Glencore move on Xstrata lights fire under M&A hopes

Glencore's
earlier-than-expected move on mining group Xstrata could
indicate that mining company valuations have reached a bottom,
getting bankers excited about the prospect of a revival in
merger activity.
Glencore is already Xstrata's biggest shareholder and a deal
has been expected since the commodities trader went public in
2011.
But coming just a year after the bumper $10 billion listing,
and after a dismal performance in Glencore's shares, it is being
read as an indication that the time could now be right for more
mining deals, with valuations low and cash piles high.
"It reinvigorates the sector," said Liberum analyst Dominic
O'Kane.
A combined Glencore-Xstrata, is expected itself to retain
the appetite for deals, particularly in areas it has earmarked
for growth, like iron ore. And a sharp drop in Glencore's
borrowing costs - the cost of insuring its debt has come off by
almost a third this week - will certainly make it easier for the
company to borrow.
Some are even speculating that the merged group could take
another swing at mining group Anglo American, under
pressure from its larger peers and embroiled in a potentially
damaging legal battle in Chile.
"The consensual target is Anglo, and that is based on the
fact that Xstrata tried to acquire Anglo in 2009," said
Liberum's O'Kane. "A combined company would be around 65 percent
larger than Anglo and there is expectation it could have a go
again - and their probability of success would be higher this
time round."
Deal-hungry bankers say they see the potential for more
all-share deals that take advantage of low valuations.
"If you are able to find opportunities to find share deals,
mergers of equals, there is maybe more scope for them," one
senior industry banker said. "What is difficult in an
environment as volatile as this, is to go out and do very large
cash deals with big premiums. As the CEO and board you would be
taking a huge amount of risk - you are taking a lot of cash
out, and you are making a bet on the future."
MID-CAP FLURRY
Buying rather than digging new mines is also becoming more
attractive. Mining companies continually seek to
replace their reserves and typically weigh up building new mines
versus buying production. Rising costs, increased labour
troubles and tougher government relations, have made buying more
appealing.
This, analysts and bankers say, means deals will be more
likely among mid-cap companies, where gold, iron ore and coal
are expected to be the hottest commodities, and where deals are
possible without large amounts of cash.
Mid-cap deals were already the mainstay of the market last
year - 2011 saw the highest value since 2007, but the recovery
has been marked by a higher number of lower value deals.
Glencore-Xstrata could also contribute with asset sales,
like Xstrata's 25 percent stake in troubled platinum producer
Lonmin, a left-over from its bid for the company in
2008, which was stymied by the financial crisis.
But the hotspot, industry experts say, is likely to be gold,
where companies' cash flows are at record highs and equity
valuations at their lowest in more than a decade.

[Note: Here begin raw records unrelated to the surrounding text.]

| crystal | method | areal energy density of the interface [J/m^2] |
|---|---|---|
| IrTe$_2$ contact on In$_2$AsP (110) | ML-r2SCAN | 0.53 |
| La contact on c-BN (110) | ML-r2SCAN | 1.87 |
| HfSi$_2$ contact on H-terminated diamond (111) | ML-r2SCAN | 0.54 |
| Ag contact on Ga$_2$AsSb (110) | ML-r2SCAN | 0.66 |
| LaZn$_5$ contact on AlP (001) | ML-r2SCAN | 0.39 |
| TiIr contact on AlP (001) | ML-r2SCAN | 0.76 |
| EuSi$_2$ contact on AlGaSb$_2$ (001) | ML-r2SCAN | 0.02 |
| YNi$_5$ contact on AlGaN$_2$ (10-10) | ML-r2SCAN | 1.14 |
| NbB2 on GaAs(001) | ML-r2SCAN | 1.38 |
| Nb$_3$Ga$_2$ contact on CdS (10-10) | ML-r2SCAN | 0.54 |
| NbSi$_2$ contact on CdS (0001) | ML-r2SCAN | 1.19 |
| PtSn contact on GaAs (110) | ML-r2SCAN | 0.84 |
| Zr$_2$Pd contact on ZnSe (001) | ML-r2SCAN | -0.24 |
| LaRh$_3$ contact on AlAs (001) | ML-r2SCAN | -0.24 |
| Zr$_6$FeAl$_2$ contact on AlGaN$_2$ (10-10) | ML-r2SCAN | 0.00 |
| Zr2Pd on ZnS(110) | ML-r2SCAN | -0.46 |
| AuZn on In2AsP(110) | ML-r2SCAN | 0.57 |
| VPd$_2$ contact on AlN (000-1) | ML-r2SCAN | 2.08 |
| Na contact on CdZnTe$_2$ (110) | ML-r2SCAN | -2.48 |
| α-FeSi2 on InP(001) | ML-r2SCAN | 1.71 |
| MoNi$_3$ contact on AlN (0001) | ML-r2SCAN | 2.60 |
| Ni$_3$B contact on 6H-SiC (0001) | ML-r2SCAN | 1.48 |
| CoSn$_2$ contact on InGaAs$_2$ (001) | ML-r2SCAN | 0.63 |
| Ni$_3$Si contact on H-terminated diamond (100) | ML-r2SCAN | 2.18 |
| VH$_2$ contact on SiGe (110) | ML-r2SCAN | 1.15 |
| In contact on Ga$_2$AsP (001) | ML-r2SCAN | 0.39 |
| Ni contact on AlGaSb$_2$ (001) | ML-r2SCAN | 0.44 |
| CoSi contact on InAs (100) | ML-r2SCAN | 1.74 |
| NiAs contact on ZnS (110) | ML-r2SCAN | 1.14 |
| WB contact on ZnO (10-10) | ML-r2SCAN | 2.06 |
| Pt$_5$Ga$_3$ contact on ZnO (10-10) | ML-r2SCAN | 0.85 |
| Sc$_2$Pt contact on CdTe (001) | ML-r2SCAN | -0.23 |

"Gold remains much more fragmented than most of the
other commodities," a second senior sector banker
said. "There is still a significant tier of emerging companies
with attractive assets and consolidation remains on the agenda."
Unlike the more volatile base metal space, gold has remained
robust with prices still more than three times what they were
less than a decade ago, and analysts, bankers and industry
players point to the metal as a likely bright spot.
"The longer gold prices stay high, the higher the
probability someone will make a move," said Tyler Broda, analyst
at Nomura in London.
The sector, buoyed by cash flows that have far exceeded
capital expenditure plans, has already seen deals in recent
months, including a move by Qatar Holdings to provide funding to
European Goldfields that handed it a almost 10 percent
stake in the miner last year. This was the Gulf investor's first
move into gold.
European Goldfields, which is developing mines in Greece,
has subsequently agreed to be taken over in a separate $2.4
billion deal with Canada's Eldorado Gold.
But industry sources point to other potential targets,
particularly in exploration, including miners like Australia's
Gryphon Minerals, developing the Banfora gold project
in Burkina Faso, or AIM-listed Goldstone Resources,
which has projects in Ghana, Senegal and Gabon.
Miners digging for gold face even more pressure to keep
stocks topped up, as the average life of a gold mine is under a
decade, compared to roughly three times that for copper.